== Work required ==
Extract from the entries below, exactly as given, only the lines from the line containing "According to DFT-LDA, Pb4S3Se" to the line containing "In4Sb2AsP (P-42m), neutral", both lines included.

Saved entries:

※ ※ ※

cubic ScF$_{3}$, neutral H in an interstitial position, calculated in a cell of 32 atoms
functional: vdW-DF-cx
total spin moment per cell: 1 μ_B
maximum spin magnetic moment on a single atom: 0.915 μ_B

KBe2BO3F2 (space group R32), neutral B vacancy, 36-atom cell
functional: r²SCAN+rVV10
total spin moment per cell: 3 μ_B
maximum spin magnetic moment on a single atom: 0.798 μ_B

Zr$_{2}$LaNaO$_{6}$ (space group Imm2, no. 44), neutral Na-on-La antisite defect, calculated in a cell of 40 atoms
functional: GGA-PBEsol
total spin moment per cell: 1.973 μ_B
maximum spin magnetic moment on a single atom: 0.179 μ_B

calcite-type GaBO3 (space group R-3c), Zn substituting for B, 1 in 8
functional: PBEsol+U
total spin moment per cell: 1 μ_B
maximum spin magnetic moment on a single atom: 0.177 μ_B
formula & symmetry & system & method & result \\
\hline
Rb2InBiI6 & R3 & at 3 GPa & DFT-HSE06 & calculated minimum direct energy gap 1.291 eV \\
In4Al2AsSb5 & P3m1, trigonal & -1% (0001) biaxial strain & HISS & calculated minimum direct energy gap 0.601 eV; energy relative to the unstrained structure 2.361 meV per atom; avg. in-plane stress (+ = tension) -1.220 GPa \\
Ag2HgSnSe4 & I-42m & - & DFT-HSE06 & effective mass of electrons 0.06 m_e \\
K3Rh3Te5Se & Cm, monoclinic & - & DFT-HSE06 & highest Gamma-point phonon wavenumber of the calculated cell 216.6 cm⁻¹; alloy formation enthalpy from the R-3m parent compounds KRhSe2 and KRhTe2 11.32 meV per atom \\
CaLi2Zn2 & I4/mmm & - & PET-OMat-S (machine-learned potential) & formation enthalpy -0.10 eV per atom \\
MgHg4STe4 & Imm2, orthorhombic & -3% axial strain in the [001] direction & N12 & lowest ω_opt(Γ) (< 0 if imaginary) 12.11 cm⁻¹ \\
Sr4PtPd & C2/m & - & HISS & volume 40.5 A^3/atom \\
HfCuGa5 intermetallic & P4/mmm, tetragonal & - & DFT-r2SCAN & density of states within about 0.2 eV of the Fermi energy 0.300 states/eV per atom \\
titanium vanadium carbide Ti2V3C4 & C2/m, monoclinic & - & DFT-PBEsol & K0 241 GPa \\
dihafnium silicide (Hf2Si) & I4/mcm, tetragonal & -1% axial strain in the [110] direction & PET-MAD-S 1.6 (machine-learned potential) & lowest ω_opt(Γ) (< 0 if imaginary) 101.9 cm⁻¹ \\
TaV3Mo4 intermetallic & Pmmm, orthorhombic & - & DFT-PBEsol & volume 14.6 A^3/atom \\
zinc indium gallium sulfide ZnInGaS4 & I-4, tetragonal & - & DD-r2SCANH & calculated bandgap energy 3.52 eV \\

Computed values

[DFT (PBEsol)] Pt4GeSi3 [Cm]: volume per atom = 15.3 Å³ per atom
[DFT (PBE)] β-GaN: modulus of rigidity (Hill average) = 102.6 GPa, Hill Young's modulus EH = 256.8 GPa, energy difference ΔE with respect to the wurtzite phase = 5.37 meV/atom, ν_VRH = 0.251, theoretical Vickers hardness (Hv, empirical model) = 15.50 GPa [experiment: Knoop hardness 1830 kgf/mm² (zincblende); GaN (F-43m): Young's modulus 293 GPa (film, Berkovich nanoindentation); GaN (P63mc): shear modulus 123 GPa (isotropic average of measured elastic constants), Poisson's ratio 0.255 (isotropic average of measured elastic constants)]
[SevenNet-0 (machine-learned potential)] Zr4CP4 [I4/mmm], +1.5% biaxial strain in the (001) plane: volume per atom = 24.1 Å³ per atom
[DFT (PBE)] CaMnF4 [I4/mcm], +2.4% biaxial strain in the (001) plane, other dimensions held: mean nearest-neighbor separation = 2.140 Å, shortest Mn–neighbor distance in the first coordination shell = 2.086 Å, first-shell Mn bond distance (max.) = 2.086 Å
[PET-OMat-S (machine-learned potential)] α-quartz SiO2: volume per atom = 13.3 Å³ per atom [experiment: volume 13.03 Å³/atom (diffraction)]
[r2SCAN+rVV10] ThZn2 [P6/mmm]: volume per atom = 21.1 Å³ per atom [experiment: volume 21.23 Å³/atom (diffraction)]
[HSE06@PBE] CsPbBr3 [Amm2], -1.2% uniaxial strain along [010]: theoretical energy band gap = 2.28 eV
[PW91] SbAsN2, 2D form: IP = 4.91 eV
[PET-OMat-S (machine-learned potential)] Mn2FeTe3 [R32]: volume per atom = 21.6 Å³ per atom
[DFT (PBE)] TiTa2W3 [P2/m], +1.2% biaxial strain in the (100) plane: volume per atom = 17.0 Å³ per atom
[PBEsol+D3(BJ)] InAlN2 [P3m1]: θD^el = 519.9 K
[MEAM (force field)] Fe2CoNi [R-3m]: volume per atom = 11.4 Å³ per atom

First-principles data

According to r2SCAN+rVV10, SnGeSi (P3m1, No. 156) has a near-Fermi-level density of states (DOS, window half-width ≈ 0.2 eV) of 0.032 states/eV per atom.
At the DFT (r2SCAN) level, PtAl2 (I4/mcm) shows a near-Fermi-level density of states (DOS, window half-width ≈ 0.2 eV) of 0.349 states/eV per atom.
At the DFT (LDA) level, a (110) film of AuPd (approx. thickness: 10 Å, orientation: {100} (parent cubic basis), substitution: Ag for outermost Au) (remark: doubtful) shows a near-Fermi-level density of states (DOS, window half-width ≈ 0.2 eV) of 0.797 states/eV per atom.
At the DFT-PBEsol level, a MnTaGe4(100) slab (C2/m, No. 12) (d_slab = 16.3 Å) shows a near-Fermi-level density of states (DOS, window half-width ≈ 0.2 eV) of 0.490 states/eV per atom, a spin polarization P close to the Fermi level of 0.81 % and a largest atomic spin magnetic moment of 1.728 μB.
Computed values

According to r2SCAN+D4, Bi4Sb2Te9 (space group Cm, no. 8) has a conduction-band effective mass of 0.11 m0.
At the PW91 level, NaO3Ta (space group R-3, no. 148) shows a conduction-band effective mass of 2.24 m0.
At the optB88-vdW level, Na5LiC6 (space group Imm2) shows a conduction-band effective mass of 0.82 m0.
At the PW91 level, Tl2AlInSe4 (space group I-42m) shows a conduction-band effective mass of 0.34 m0.
At the DFT (LDA) level, ZrTiP2Cl2 (space group Pm) shows a conduction-band effective mass of 1.63 m0.
According to mBJ, GeHf3N8Sn4 (space group Pm, no. 6) has a conduction-band effective mass of 0.51 m0.
At the DFT-PBE level, InN5Sc4 (space group I4/mmm, no. 139) (remark: doubtful: the gap is so narrow that the bands may be inverted) shows a conduction-band effective mass of 0.24 m0.
At the DFT (LDA) level, CdMgO4Zn2 (space group P3m1, no. 156) shows a conduction-band effective mass of 0.16 m0.
At the DFT-PBEsol level, AgCuLa2Se4 (space group Pma2, no. 28) shows a conduction-band effective mass of 0.35 m0.
According to PBE+D3(BJ), Mg3S2Te (space group P31m, no. 157) has a conduction-band effective mass of 0.24 m0.
At the DFT-r2SCAN level, a sheet of Ga4TeSeS2 shows a conduction-band effective mass of 0.21 m0.
According to AM05, BiLiO3 (space group R-3, no. 148) has a conduction-band effective mass of 0.36 m0.
At the DFT-r2SCAN level, Ge3SnSi2N8 (space group Pm) shows a conduction-band effective mass of 0.30 m0.
According to r2SCAN+SOC, In4SSeTe2 (space group Pm, no. 6) has a conduction-band effective mass of 0.13 m0.
At the DFT-PBE level, S4Se2W3 (space group Cm, no. 8) shows a conduction-band effective mass of 0.64 m0.
According to DFT-PBEsol, AgBr3Cl3Cs2In (space group Fmm2, no. 42) has a conduction-band effective mass of 0.20 m0.
At the DFT-r2SCAN level, a two-dimensional crystal of MoSTe shows a conduction-band effective mass of 0.61 m0.
According to SCAN, N2PbSi (space group P3m1, no. 156) has a conduction-band effective mass of 0.55 m0.
At the PBE+D3(BJ) level, rhombohedral BiI3 shows a conduction-band effective mass of 0.50 m0.
At the GLLB-SC level, a two-dimensional crystal of 3R-S2W (space group R3m, no. 160) (2 layers) (remark: doubtful) shows a conduction-band effective mass of 0.32 m0.
According to PBE+D3, a two-dimensional crystal of 2H-S2Sn (2 layers) has a conduction-band effective mass of 0.38 m0.
According to vdW-DF2, Cl2INa3 (space group P-3m1, no. 164) has a conduction-band effective mass of 0.37 m0.
At the PBE+D3(BJ) level, a sheet of WSSe (space group R3m) (3 layers) (remark: doubtful) shows a conduction-band effective mass of 0.68 m0.
At the DFT-PBEsol level, AlAs3GaIn (space group P3m1, no. 156) shows a conduction-band effective mass of 0.04 m0.
According to DFT-PBEsol, HgMg2S2Te2Zn (space group P1, no. 1) (remark: doubtful: the gap is so narrow that the bands may be inverted) has a conduction-band effective mass of 0.09 m0.
According to PBE+D3(BJ), a sheet of InGaSe2 (space group R3m) (1 layer) has a conduction-band effective mass of 0.16 m0.
According to r2SCAN+D3(BJ), S2Si (space group P42/nmc, no. 137) has a conduction-band effective mass of 0.39 m0.
According to DFT-r2SCAN, InGa2Al3As5P (space group Cm) has a conduction-band effective mass of 0.11 m0.
At the DFT-PBEsol level, Al2GaInSb4 (space group I-42m, no. 121) (remark: doubtful) shows a conduction-band effective mass of 0.12 m0.
At the RPBE level, AlInO3 (space group R3c, no. 161) shows a conduction-band effective mass of 0.28 m0.
At the PBE+D3(BJ) level, Cd2MgSTe2 (space group Imm2, no. 44) shows a conduction-band effective mass of 0.11 m0.
According to DFT-PBEsol, Al2O8Sc2Si (space group C2/m, no. 12) (remark: doubtful) has a conduction-band effective mass of 1.63 m0.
Calculated properties

FeZnSe2 (space group P-4m2) was studied in r2SCAN+rVV10 (remark: not the ground state), where its net spin moment equals 1.0 μB/atom.
Within rSCAN, Co4N (space group Pm-3m) (+2% uniaxial strain along [111]) is found to have a net spin moment of 1.3 μB/atom.
Within SCAN, hexagonal SnMn3 is found to have a net spin moment of 2.8 μB/atom.
Cu2BeMgF8 (space group P-1) was studied in MS2, where its net spin moment equals 0.2 μB/atom.
AlNiF6 (space group C2/m) was studied in r2SCAN+rVV10, where its net spin moment equals 0.1 μB/atom.
Within r2SCAN, KGdTe2 (space group R-3m) is found to have a net spin moment of 1.8 μB/atom.
InZnAgMn (space group P4mm) (-2.25% uniaxial strain along [110], other dimensions held) was studied in r2SCAN, where its net spin moment equals 0.9 μB/atom.
ZnFeMn2 (space group P4/mmm) was studied in WC, where its net spin moment equals 1.5 μB/atom.
Within r2SCANh, CuAcSO6 (space group P312) is found to have a net spin moment of 0.2 μB/atom.
Within HSE06, SnNi8 (space group I4/mmm) (-3% biaxial strain in the (001) plane) is found to have a net spin moment of 0.6 μB/atom.
Within mBEEF, Ni2Gd2GeSi (space group P-6m2) is found to have a net spin moment of 2.5 μB/atom.
Ni2AuAg (space group Fm-3m) was studied in rSCAN, where its net spin moment equals 0.2 μB/atom.
FeAlSr6O2 (space group Fm-3m) (-1% uniaxial strain along [111]) was studied in PBEsol, where its net spin moment equals 0.2 μB/atom.
WMoSc2Mg2O8 (space group C2/m) (-0.75% uniaxial strain along [010]) was studied in HSE06 (remark: not the ground state), where its net spin moment equals 0.0 μB/atom.
Within r2SCAN+rVV10, FeNiSe2 (space group P-4m2) (remark: not the ground state) is found to have a net spin moment of 0.8 μB/atom.
Y2RuCo3 (space group R-3m) was studied in LDA, where its net spin moment equals 0.3 μB/atom.
EuFCl (space group P4/nmm) was studied in r2SCAN, where its net spin moment equals 2.3 μB/atom.
SbCrF6 (space group R-3) was studied in r2SCAN, where its net spin moment equals 0.4 μB/atom.
CdEu4STe4 (space group R3m) was studied in HSE06, where its net spin moment equals 2.8 μB/atom.
Within LDA, Co5Pd (space group P-3m1) (at 10 GPa) is found to have a net spin moment of 1.4 μB/atom.
Within LDA, BiTiTe2 (space group P-6m2) is found to have a net spin moment of 0.0 μB/atom.
Within LAK, Ag2FeBr4 (space group Cmmm) is found to have a net spin moment of 0.6 μB/atom.
FeRbF6 (space group R-3m) (on the lattice of RbRuF6) was studied in HSE06, where its net spin moment equals 0.4 μB/atom.
Within optPBE-vdW, Fe3Pt2Ni (space group P4/mmm) is found to have a net spin moment of 1.6 μB/atom.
crystal  symmetry  method  result
SrNiTi(PO4)3  R3  r2SCAN+U  occupation n_2p per O atom 5.0; VBM-referenced center of mass of the occupied O 2p partial DOS -3.11 eV
KPuBr₆  R3̄, rhombohedral  r2SCAN+U  occupation n_3p per K atom 6.0; VBM-referenced center of mass of the occupied K 3p partial DOS -12.07 eV; occupation n_6d per Pu atom 2.5; occupation n_5f per Pu atom 4.9; VBM-referenced center of mass of the occupied Pu 5f partial DOS -1.75 eV; occupation n_4p per Br atom 5.2
AgAuSbTe₃  P2₁/m, monoclinic  r2SCAN+rVV10  occupation n_4d per Ag atom 9.8; E_F-referenced center of mass of the occupied Ag 4d partial DOS -4.49 eV; occupation n_5d per Au atom 9.6; E_F-referenced center of mass of the occupied Au 5d partial DOS -4.60 eV; occupation n_5s per Sb atom 1.9; E_F-referenced center of mass of the occupied Sb 5s partial DOS -9.01 eV
Ca4PdZn3  Pmm2  DFT (r2SCAN)  occupation n_4d per Pd atom 9.7; E_F-referenced center of mass of the occupied Pd 4d partial DOS -3.03 eV; occupation n_3d per Zn atom 10; E_F-referenced center of mass of the occupied Zn 3d partial DOS -7.37 eV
When monoclinic Ni₅Pd₃B₄ [No. 8] is calculated with PBEsol (remark: doubtful: the cell and its end members may not have kept one structure), the mixing energy relative to Pd₂B and Ni₂B in the Pnnm structure is 72.66 meV/atom.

According to revPBE, TiTaSiGe (#8) (+3.6% shear strain between [001] and [010]) has a calculated VBM–CBM gap of 0.00 eV.
As measured, unstrained InGaO3 (β-Ga2O3 type, C2/m) has a band gap of 3.3 eV (approximate). At the PBE0 level, InGaO₃ (#161) (+1.6% biaxial strain in the (0001) plane, other dimensions held) shows a calculated VBM–CBM gap of 3.79 eV.
According to PBE+D3(BJ), BiTaS₂Se₂ (#8) (-3% uniaxial strain along [010]) has a calculated VBM–CBM gap of 0.00 eV.
According to mBJ, ZnCdIn₄Se₈ (#5) (-0.5% uniaxial strain along [001]) has a calculated VBM–CBM gap of 1.96 eV.
At the HSEsol level, CdSnTe₂ (#99) shows a calculated VBM–CBM gap of 0.00 eV.
According to vdW-DF2, Cd2SeTe (R3m) (+3% biaxial strain in the (0001) plane, other dimensions held) has a calculated VBM–CBM gap of 0.00 eV.
According to GGA-PBEsol, Al₄Ga₃Sb₅As₂ (#160) has a calculated VBM–CBM gap of 0.00 eV.
According to HSE06 hybrid DFT, KScZr₂O₆ (#123) has a calculated VBM–CBM gap of 3.02 eV.
When PdSi (B31, Pnma) is measured, the band gap is 0 eV (a metal, no gap). At the r2SCAN meta-GGA level, PdSi (#225) shows a calculated VBM–CBM gap of 0.00 eV.
Experimentally, unstrained CdSnO3 (ilmenite, R-3) has a band gap of 3.07 eV. According to HSE06 hybrid DFT, CdSnO₃ (#148) (on the lattice of CoSnO3) has a calculated VBM–CBM gap of 3.48 eV.
Measurements on unstrained Al0.25Ga0.25In0.5P (alloy, F-43m) find a band gap of 2.25 eV (disordered alloy, at direct-indirect crossover composition). According to vdW-DF2, In₂GaAlP₄ (#160) (-1.2% uniaxial strain along [11-20]) has a calculated VBM–CBM gap of 0.77 eV.
According to r2SCAN meta-GGA, NbTaV2Si4 (Pmmm) has a calculated VBM–CBM gap of 0.00 eV.
At the HSE06@PBE level, GaAlSb2 (Cm) (+3% uniaxial strain along [010]) shows a calculated VBM–CBM gap of 0.87 eV.
According to HSE06@PBE, HfZrO4 (P-4m2) has a calculated VBM–CBM gap of 6.26 eV.
According to DFT-LDA, Pb4S3Se (Cmmm) (+3% biaxial strain in the (001) plane) has a calculated VBM–CBM gap of 0.00 eV.
When ZnO (P63mc) is measured, the band gap is 3.3 eV (adamantine, 300 K). At the GW (G₀W₀@PBE) level, zincite (ZnO) shows a calculated VBM–CBM gap of 2.04 eV.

In4Sb2AsP (P-42m), neutral P-on-Sb antisite, 32-atom cell / PBE / mean outward shift of the defect site's first shell of neighbours: -0.202 Å / largest shift of a host atom: 0.203 Å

DFT results

Ni2AuIn (No. 123) was studied in SevenNet-l3i5 (machine-learned potential), where its VRH shear modulus G equals 36.89 GPa, its E_Hill equals 101.5 GPa, its C11 equals 184.4 GPa, its C12 equals 121.0 GPa, its C13 equals 118.6 GPa and its C33 equals 150.0 GPa.
Rb2TlInTe2 (Pm) was studied in PBEsol+D3(BJ), where its mh* (harmonic average over directions) equals 0.690 m0.
Within PBEsol, AgHg2AlTe4 (I-42m) is found to have a mean atomic volume of 32.1 Å3/atom.
Within PBEsol, Fe4Ni5 (I4/mmm) is found to have a magnetic moment of 1.52 μ_B/atom.
Within r²SCAN, GaSb3As4 (P-3m1) (remark: without LO-TO splitting) is found to have a maximum zone-center phonon frequency (no LO-TO splitting) of 189 cm⁻¹.
Within SCAN, W2MoAl (No. 131) (remark: doubtful: it includes the strain energy of another functional's geometry) is found to have an E_form of -0.13 eV per atom.
Within MACE-MPA-0 (machine-learned potential), ZrWVN2 (No. 9) is found to have a bulk modulus B0 of 236 GPa.
Li3SbS3Te (R3m) was studied in r²SCAN, where its calculated lowest direct bandgap equals 2.018 eV.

CsHgScCl6 [P312, No. 149] / r²SCAN+rVV10 / mean Bader charge (Cs) 0.90 e / mean Bader charge (Hg) 0.98 e / mean Bader charge (Sc) 2.03 e / mean Bader charge (Cl) -0.65 e
ZnS [R3m, No. 160] / r2SCAN / bulk over shear modulus 2.19 / longitudinal sound speed 5.52 km/s / transverse sound speed 2.94 km/s / mean sound speed 3.29 km/s / Debye temperature 363 K / minimum lattice thermal conductivity 0.87 W/(m K) [experiment: ZnS (sphalerite, F-43m): longitudinal speed of sound = 5.38 km/s (isotropic polycrystal average), transverse speed of sound = 2.56 km/s (mean value for mineral); ZnS (zincblende, F-43m): Debye temperature = 315 K]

DFT results

At the scalar-relativistic PBE0 level, an isolated pair of neutral Sb and Os atoms (lowest electronic state found, relative to the separate atoms) (remark: not checked against measurements) shows an interaction energy at a separation of 0.9 Å of 479.0 eV and an interaction energy at a separation of 1 Å of 303.7 eV.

{"formula": "TaNb2Os3Rh6", "sg": "C2/m", "xc": "DFT (PBEsol)", "bulk modulus B [GPa]": 309}
{"formula": "WGe5C6", "sg": "C222", "xc": "GFN1-xTB (tight binding)", "bulk modulus B [GPa]": 154}
{"formula": "KLiSe", "sg": "Pnma", "xc": "PET-OMAD-S (machine-learned potential)", "bulk modulus B [GPa]": 25}
{"formula": "Hf2ZrTaSi2", "sg": "Fmm2", "xc": "PET-OMAD-S (machine-learned potential)", "bulk modulus B [GPa]": 140}
{"formula": "BaAgGaGe2", "sg": "I-4m2", "xc": "PET-MAD-S 1.6 (machine-learned potential)", "bulk modulus B [GPa]": 55}
{"formula": "ThTeF2", "sg": "Pmmn", "xc": "DFT (PBEsol)", "bulk modulus B [GPa]": 100}
{"formula": "layered hexagonal MgMoN2", "case": "external pressure of 3 GPa", "xc": "DFT (PBEsol)", "bulk modulus B [GPa]": 276}
{"formula": "Ta3Ge2Si4", "sg": "C222", "xc": "SevenNet-l3i5 (machine-learned potential)", "bulk modulus B [GPa]": 158}
{"formula": "AgPtCu4", "sg": "F-43m", "xc": "EAM (force field)", "bulk modulus B [GPa]": 149}
{"formula": "Al3AsSb2", "sg": "P-4m2", "xc": "DFT (PBEsol)", "bulk modulus B [GPa]": 59}
{"formula": "Ta4Si2CN", "sg": "P-3m1", "xc": "DFT (PBEsol)", "bulk modulus B [GPa]": 241}
{"formula": "CoInSi", "sg": "P2_1/m", "xc": "DFT (r2SCAN)", "bulk modulus B [GPa]": 129}
{"formula": "Ir2Ga3", "sg": "P-3m1", "xc": "DFT (PBEsol)", "bulk modulus B [GPa]": 185}
{"formula": "Rb2KTeH", "sg": "P4/mmm", "xc": "DFT (PBEsol)", "bulk modulus B [GPa]": 15}
{"formula": "ordered Ba2AgAs0.5P0.5", "sg": "P2/m", "xc": "DFT (PBEsol)", "bulk modulus B [GPa]": 23}
{"formula": "Ca4N2BrI", "sg": "R-3m", "xc": "DFT (PBEsol)", "bulk modulus B [GPa]": 58}
{"formula": "CaPd3Ge", "sg": "P4mm", "xc": "PET-OMat-S (machine-learned potential)", "bulk modulus B [GPa]": 93}
{"formula": "SrAg2SiS4", "sg": "I222", "xc": "DFT (PBEsol)", "bulk modulus B [GPa]": 55}
{"formula": "NaTaN2", "sg": "I-42d", "xc": "PET-MAD-S 1.6 (machine-learned potential)", "bulk modulus B [GPa]": 62}
{"formula": "La3N2S", "sg": "P-3m1", "xc": "MACE-MPA-0 (machine-learned potential)", "bulk modulus B [GPa]": 97}
{"formula": "La2CoRhSi6", "sg": "Amm2", "xc": "MACE-MPA-0 (machine-learned potential)", "bulk modulus B [GPa]": 125}
{"formula": "MgZrZn2", "sg": "P4/mmm", "xc": "DFT (PBEsol)", "bulk modulus B [GPa]": 81}
{"formula": "Rb2AuI", "sg": "P4/mmm", "xc": "BEEF-vdW", "bulk modulus B [GPa]": 11}
{"formula": "AlB3P2As2", "sg": "P3m1", "xc": "HSEsol", "bulk modulus B [GPa]": 128}
{"formula": "YZn2", "sg": "Imma", "xc": "DFT (PBEsol)", "bulk modulus B [GPa]": 76}
{"formula": "ordered HgS0.25Te0.25Se0.5", "sg": "Cm", "xc": "DFT (PBEsol)", "bulk modulus B [GPa]": 47}
{"formula": "BaPdPbSi2", "sg": "I4mm", "xc": "hybrid DFT (HSE06)", "bulk modulus B [GPa]": 69}
{"formula": "In3B2NP4", "sg": "R3m", "xc": "PET-MAD-S 1.6 (machine-learned potential)", "bulk modulus B [GPa]": 95}
{"formula": "WMnNiAl", "sg": "F-43m", "xc": "MACE-MPA-0 (machine-learned potential)", "bulk modulus B [GPa]": 188}
{"formula": "RbCdInCl6", "sg": "P312", "xc": "DFT (PBEsol)", "bulk modulus B [GPa]": 16}
{"formula": "Ag2HgSiSSe3", "sg": "Cm", "xc": "BEEF-vdW", "bulk modulus B [GPa]": 32}
{"formula": "MgAgInSn", "sg": "P3m1", "xc": "DFT (PBEsol)", "bulk modulus B [GPa]": 51}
DFT results

- C1 Cl1 N1 in No. 107: HSE06+D3 cell volume per atom 24.7 Å3/atom [measured: C1 Cl1 N1 (Pmmn): volume 21.63 Å³/atom (diffraction)]
- Cu1 Ni3 O1 in No. 221: r²SCAN cell volume per atom 10.5 Å3/atom
- Zn7Cu in Fmmm, -4.5% biaxial strain in the (010) plane: HSE (remark: doubtful: the k-mesh, or the interpolation on it, may be too coarse) density of states within about 0.2 eV of the Fermi energy 0.276 states/eV per atom
- Ce1 Pt1 in No. 221: rSCAN density of states within about 0.2 eV of the Fermi energy 2.593 states/eV per atom, mean Fermi velocity ⟨vF⟩ 1.959 10⁵ m/s, DOS spin polarization near EF 69.30 %, largest atomic spin magnetic moment 0.740 μB
- Co6GaAl5 in Cmmm, +1% biaxial strain in the (001) plane: HISS calculated band gap Eg 0.00 eV
- F2 Hg1 Mn1 in No. 12: PBEsol+U net magnetization 0.00 μ_B/atom
- Cu3 Si1 Te4 in No. 121: GGA-PBEsol a-axis lattice constant 5.839 Å, length of lattice vector c 11.76 Å, crystallographic density Dx 6.037 g/cm³, average nearest-neighbor distance 2.527 Å
- Al2 Fe3 in No. 43, biaxially strained by -0.8% in the (010) plane: GGA-PBEsol a-axis lattice constant 8.488 Å, unit-cell parameter b 12.32 Å, length of lattice vector c 4.568 Å, crystallographic density Dx 6.158 g/cm³, average nearest-neighbor distance 2.435 Å, min. Al–1NN distance 2.459 Å
- Ag1 Ni4 Se8 in No. 216, +2.4% uniaxial deformation along [111]: r2SCAN+rVV10 cell volume per atom 20.0 Å3/atom
- G-phase MnAl12, +0.75% uniaxial deformation along [111]: MS-PBEl calculated band gap Eg 0.00 eV
- Pt2Mo-type VNi2 in No. 71: PBEsol+DMFT maximum long-time d-shell magnetic moment in the paramagnetic phase 0.216 μB, max. instantaneous d moment 1.898 μB, m*/m_band 1.401
- Ga1 La3 in No. 123: GGA-PBEsol ΔEf -0.27 eV atom⁻¹
- Ag5 F4 I1 in No. 87: HSE calculated band gap Eg 1.67 eV
- Ti2TaVN2 in P4mm: MS1 ΔEf -1.15 eV atom⁻¹
- Cu1 P2 U1 in No. 129: GGA-PBEsol cell volume per atom 15.9 Å3/atom
- PuSn in Fm-3m: PBEsol+SOC (remark: not the ground state) density of states within about 0.2 eV of the Fermi energy 3.876 states/eV per atom, largest atomic spin magnetic moment 4.553 μB, magnitude of the largest atomic orbital magnetic moment 3.192 μB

※ ※ ※

== Answer box ==
According to DFT-LDA, Pb4S3Se (Cmmm) (+3% biaxial strain in the (001) plane) has a calculated VBM–CBM gap of 0.00 eV.
When ZnO (P63mc) is measured, the band gap is 3.3 eV (adamantine, 300 K). At the GW (G₀W₀@PBE) level, zincite (ZnO) shows a calculated VBM–CBM gap of 2.04 eV.

In4Sb2AsP (P-42m), neutral P-on-Sb antisite, 32-atom cell / PBE / mean outward shift of the defect site's first shell of neighbours: -0.202 Å / largest shift of a host atom: 0.203 Å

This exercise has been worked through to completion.